There are several ways to choose a faculty advisor who will work to help you achieve your goals. The faculty member must be a tenure-track professor (associate professor, assistant professor, or full professor). Think about the classes that have played a role in your major-emphasis decision. Try approaching the professors that taught those classes. It is preferable that you choose a faculty member who knows you well to ensure a solid recommendation and commitment to your pursuit of a B.U.S. degree. You may also speak to the director of the B.U.S. program to obtain a list of faculty members that have previously sponsored degrees similar to yours.
The committee is looking for a comprehensive, coherent, thematic proposal with a rigorous and interdisciplinary curriculum. The student, along with the faculty advisor, must demonstrate a thorough understanding of and commitment to a B.U.S. degree. The committee is interested in the student's motivation to pursue the degree along with the student's future personal and professional goals.
The proposal must be submitted at least two weeks prior to each committee meeting. The committee meets twice a semester, although usually not during the summer. View the proposal deadlines on the Deadlines webpage.
The student graduates within the faculty advisor's academic college. For example, if the student's faculty advisor is from the department of psychology, the student will graduate within the College of Behavioral Sciences, which encompasses many departments, including the department of psychology.

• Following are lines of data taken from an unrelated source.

DFT results

At the HSE06 level, ordered AlP0.5Sb0.5 (space group P-4m2) (+2% biaxial strain in the (110) plane, other dimensions held) shows a calculated band-gap energy of 1.21 eV.
At the GAM level, BaCu2Se2 (space group P-3m1) (on the lattice of SrCu2Se2) (remark: without LO-TO splitting) shows a maximum zone-center phonon frequency (no LO-TO splitting) of 178 1/cm.
According to HSE06, W4TaHfC4 (space group P2/m) has a formation energy of -0.33 eV per atom.
According to HSE06+D3(BJ), ZrSHCl (space group R3m) (+2.4% uniaxial strain along [1-100], other dimensions held) has a calculated band-gap energy of 2.94 eV.
According to PBEsol, CuScOTe (space group P4/nmm) has a directionally averaged hole effective mass (harmonic mean) of 0.402 mₑ, a shear modulus (VRH average) of 39.35 GPa, an aggregate Young's modulus Y (VRH) of 103.2 GPa, a second-order elastic constant C11 of 181.3 GPa and a second-order elastic constant C12 of 55.40 GPa.
At the r²SCAN+D3(BJ)-ATM level, Sn2BiNaO6 (space group R3) shows a directionally averaged hole effective mass (harmonic mean) of 1.729 mₑ.
According to BLYP, Mg6ZnSn (space group Amm2) has an atomic volume of 22.9 Å³ per atom.
According to PBEsol, Ga5InP6 (space group P3m1) (remark: doubtful: two programs disagree under PBEsol) has a formation energy of -0.35 eV per atom.
At the SevenNet-0 (machine-learned potential) level, AgAu4Hf (space group C2/m) shows a bulk modulus B of 121 GPa.
According to WC, CuPdScGe2 (space group I-4m2) (-1.2% biaxial strain in the (001) plane) has an atomic volume of 16.2 Å³ per atom.
At the BLYP level, BaPtIn3 (space group I4mm) shows a formation energy of -0.61 eV per atom.
According to SCAN, AuPtCa2 (space group P4/mmm) (remark: doubtful) has an electronic density of states near the Fermi level (within about 0.2 eV) of 0.417 states/eV per atom.
According to TM, Y2TiInN (space group P4/mmm) has an atomic volume of 19.7 Å³ per atom.
According to MACE-MPA-0 (machine-learned potential), AuAgTa10 (space group C2/m) has a formation energy of 0.08 eV per atom.
At the r²SCAN+rVV10 level, Cu2PbO2 (space group I41/amd) shows a formation energy of -0.72 eV per atom.
At the B3PW91 level, Sc2GeSb2Te7 (space group P-3m1) (-1% biaxial strain in the (0001) plane) shows a calculated minimum direct band gap of 1.308 eV.
According to SOGGA, Ba2Se3 (space group I41md) has an atomic volume of 30.1 Å³ per atom.
According to HSE06, Ga3SbN3As (space group P3m1) has a formation energy of -0.03 eV per atom.
At the SevenNet-0 (machine-learned potential) level, WVZr4N6 (space group C2/m) (remark: not the ground state) shows a bulk modulus B of 265 GPa.
According to LDA, Ru2SrO6 (space group P-31m) has a formation energy of -1.76 eV per atom.
At the r2SCAN level, YNi4Ge (space group Cmmm) shows a formation energy of -0.49 eV per atom.
According to PBEsol, AlGa2AgLa (space group I-4m2) has a second-order elastic constant C33 of 153.9 GPa, a second-order elastic constant C44 of 64.77 GPa, a Poisson's ratio (Voigt–Reuss–Hill average) of 0.240, a speed of sound (longitudinal, polycrystalline) of 4.816 km s⁻¹, a transverse sound velocity v_t of the polycrystalline aggregate of 2.816 km s⁻¹ and a Debye temperature (elastic) of 343.2 K.
According to MACE-MPA-0 (machine-learned potential), Al8Ta3Y (space group R3m) (remark: without LO-TO splitting) has a maximum zone-center phonon frequency (no LO-TO splitting) of 498 1/cm.
At the LDA level, InGa3NSb3 (space group P3m1) shows an atomic volume of 24.9 Å³ per atom.
According to MS-B86bl, Ti3ScSb2P2 (space group P3m1) has an atomic volume of 18.9 Å³ per atom.
At the PET-OMat-S (machine-learned potential) level, ordered Cd0.6Zn0.4Se0.2Te0.8 (space group R3m) shows a second-order elastic constant C44 of 14.11 GPa, a Poisson's ratio (Voigt–Reuss–Hill average) of 0.320, a speed of sound (longitudinal, polycrystalline) of 3.307 km s⁻¹, a transverse sound velocity v_t of the polycrystalline aggregate of 1.702 km s⁻¹ and a Debye temperature (elastic) of 178.2 K.
According to MACE-MPA-0+D3(BJ) (machine-learned potential), As2OSe2 (space group C2/m) has an atomic volume of 22.3 Å³ per atom.
At the PBEsol level, CuGePTe (space group R3m) shows an electronic density of states near the Fermi level (within about 0.2 eV) of 0.331 states/eV per atom, an average Fermi velocity of 4.397 10⁵ m/s, a shear modulus (VRH average) of 14.66 GPa, an aggregate Young's modulus Y (VRH) of 41.03 GPa, a second-order elastic constant C11 of 81.00 GPa and a second-order elastic constant C12 of 69.89 GPa.
According to r2SCAN, ordered YP0.75Sb0.25 (space group Cmmm) has a formation energy of -1.72 eV per atom.
According to PBEsol, HgNa2Cs2P2 (space group R-3m) has a formation energy of -0.31 eV per atom.
According to PBEsol, GaZn2AlSr (space group Imm2) has an electronic density of states near the Fermi level (within about 0.2 eV) of 0.338 states/eV per atom, a shear modulus (VRH average) of 40.36 GPa, an aggregate Young's modulus Y (VRH) of 99.49 GPa, an intraband plasma frequency ω_p (isotropic average) of 5.651 eV, a ρ × λ (directional average) of 13.47 10⁻¹⁶ Ω m² and a Poisson's ratio (Voigt–Reuss–Hill average) of 0.233.
At the HSE06 level, AlBN2 (space group P-4m2) (at 4 GPa) shows a calculated band-gap energy of 3.95 eV.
DFT results

With r²SCAN, we obtain for AcCu2F8Na [#97] a hole mass (in the ab plane) of 43 m_e.
Calculations on EuO8S2Tl [#13] with r²SCAN yield an electron density of states mass of 20 m_e, an effective density of conduction states at 300 K of 2.2e+21 per cm³, a distance to the next conduction band of its spin of 0.00 eV, a distance to the conduction bottom of the other spin of 3.93 eV, a hole mass of 17 m_e and a hole density of states mass of 10 m_e.
Calculations on PtZn3Zr [#11] with r²SCAN yield a states at the Fermi level per eV per atom of its element (Zr 4d) of 1.27, a states at the Fermi level per eV per atom of its element (Pt 5d) of 0.25 and a states at the Fermi level per eV per atom of its element (Zn 3d) of 0.014.
Calculations on CuLaMgTe3 [#11] with r2SCAN+rVV10 yield a hole mass (along b) of 0.27 m_e, a hole mass (at 2° from the normal to the bc plane) of 1.8 m_e and a hole mass (at 2° from c) of 5.1 m_e.
With r²SCAN, we obtain for C4Dy2Fe [#72] a states at the Fermi level of 0.034 per eV per atom.
With r2SCAN+rVV10, we obtain for AgBaBrTe [#129] a formation energy of -1.49 eV/atom.
Calculations on NiCuZn [C2/c] with r²SCAN yield an elastic constant (C11) of 276 GPa, an elastic constant (C12) of 131 GPa, an elastic constant (C13) of 90.9 GPa, an elastic constant (C22) of 262 GPa, an elastic constant (C23) of 105 GPa and an elastic constant (C33) of 292 GPa.
With r²SCAN, we obtain for La2Na3S6Ti [#12] a distance to the next valence band of its spin of 1.48 eV.
Calculations on Na3Te6Ti2V [#12] with r2SCAN+rVV10 yield an electron density of states mass of 1.9 m_e, an effective density of conduction states at 300 K of 6.4e+19 per cm³, a distance to the next conduction band of its spin of 0.17 eV, a distance to the conduction bottom of the other spin of 0.25 eV, a hole mass of 1.4 m_e and a hole density of states mass of 1.9 m_e.
Calculations on NiCu6 [R-3m] with r²SCAN yield a colour CIELAB (L*) of 86, a colour CIELAB (a*) of 0.00, a colour CIELAB (b*) of 5 and a colour CIELAB (C*) of 5.
With r²SCAN, we obtain for Al2CuS4 [#121] a magnetisation of 0.082 T and a spin polarisation at Fermi level of -89 %.
Calculations on ordered Cs0.5K0.5MnCl3 [#15] with r2SCAN+U+rVV10 yield a mean Bader basin volume (Cs) of 38.6 Å³, a mean Bader basin volume (K) of 20.6 Å³, a mean Bader basin volume (Mn) of 14.5 Å³ and a mean Bader basin volume (Cl) of 37.1 Å³.
With r²SCAN, we obtain for Ge4Ir4Sr3 [#217] a calculated band gap of 0.00 eV.
Calculations on P2PdSe3Y6 [#12] with r²SCAN yield a states at the Fermi level of 0.48 per eV per atom.
With r²SCAN, we obtain for Ca2Ge4Ir3Ru [#115] a permittivity at 633 nm (ε1) of -2.3 and a permittivity at 633 nm (ε2) of 19.
Calculations on Br4Cs2Mg [#11] with HSE yield a calculated band gap of 5.39 eV.
Calculations on S8Sc6Ti [#225] with r²SCAN yield a volume of 18.5 Å³/atom.
Calculations on ScCoAl4 [Pmma] with r²SCAN yield a nearest neighbours (Co–Al) of 2.28 Å and a nearest neighbours (Sc–Co) of 2.67 Å.
Calculations on the 119Sn Mössbauer spectrum of CaAu3Sn [P4/nmm] with r²SCAN yield an isomer shift against CaSnO3 or SnO2 (Sn) of 1.69 mm/s, a quadrupole splitting (Sn) of -0.20 mm/s, a field gradient Vzz (Sn) of 2.41 ×10²¹ V/m² and a field gradient's asymmetry (Sn) of 0.00.
Calculations on Al3Ti2Zn [#65] with r²SCAN yield an interband ε2 (3 eV) of 12 and an interband ε2 (5 eV) of 16.
With r²SCAN, we obtain for In3Mg3Sn2 [#47] a wavelength (dip in reflectance) of 600 nm and a reflectance (dip in reflectance) of 80 %.
Calculations on Co4IrTi [#216] with r²SCAN yield a magnetisation of 1.11 T and a spin polarisation at Fermi level of -16 %.
With r2SCAN+rVV10, we obtain for AuInSi2Te6 [#15] a bulk modulus of 22 GPa.
With r²SCAN, we obtain for LaRuSi3 [#107] a unscreened plasma energy of free electrons of 4.28 eV, a least unscreened plasma energy over polarisations of 3.84 eV, a lowest plasmon of 15.73 eV, a plasmonic quality −ε1/ε2 at 633 nm of 0.08, a sunlight absorbed by an opaque piece of 43 % and a daylight through a 10 nm film of 22 %.
Calculations on gold (Au) [#225] with r²SCAN yield a colour CIELAB (L*) of 80, a colour CIELAB (a*) of 22, a colour CIELAB (b*) of 16 and a colour CIELAB (C*) of 27.
With r²SCAN, we obtain for BLiO5U [#14] an elastic constant (C11) of 74.1 GPa, an elastic constant (C12) of 45.5 GPa, an elastic constant (C13) of 41.5 GPa, an elastic constant (C22) of 121 GPa, an elastic constant (C23) of 38.7 GPa and an elastic constant (C33) of 219 GPa.
With r2SCAN+U, we obtain for double perovskite CrFeLa2O6 [#14] an electron density of states mass of 7.5 m_e, an effective density of conduction states at 300 K of 5.1e+20 per cm³, a distance to the next conduction band of its spin of 0.00 eV, a distance to the conduction bottom of the other spin of 1.66 eV, a hole mass of 4.9 m_e and a hole density of states mass of 6.2 m_e.
With r²SCAN, we obtain for CaGaO5Sb [#15] a mean Bader basin volume (Ca) of 12.4 Å³, a mean Bader basin volume (Ga) of 8.8 Å³, a mean Bader basin volume (Sb) of 8.7 Å³ and a mean Bader basin volume (O) of 14.4 Å³.
Calculations on GaNi2Sc2 [#71] with r²SCAN yield a volume of 15.8 Å³/atom.
With r²SCAN, we obtain for Pd8AuSb2 [Cm] a resistivity times mean free path along worst axis of 22.3 ×10⁻¹⁶ Ω m².
Calculations on Cl4Cs2Se [#139] with r2SCAN+rVV10 yield a mean Bader basin volume (Cs) of 37.5 Å³, a mean Bader basin volume (Se) of 26.8 Å³ and a mean Bader basin volume (Cl) of 32.6 Å³.
With r²SCAN, we obtain for O6Ra5Sr [#12] a calculated least direct gap with spin-orbit coupling of 2.24 eV.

Yes. All B.U.S. students are still dictated by the University general education requirements, including American institutions, intellectual explorations, writing, and quantitative reasoning requirements. The student must also satisfy the bachelor degree requirements including the diversity requirement, upper-division communication/writing requirements, as well as the quantitative intensive or language requirements, depending on whether the student is pursuing a Bachelor of Science (B.S.) or a Bachelor of Arts (B.A.) degree.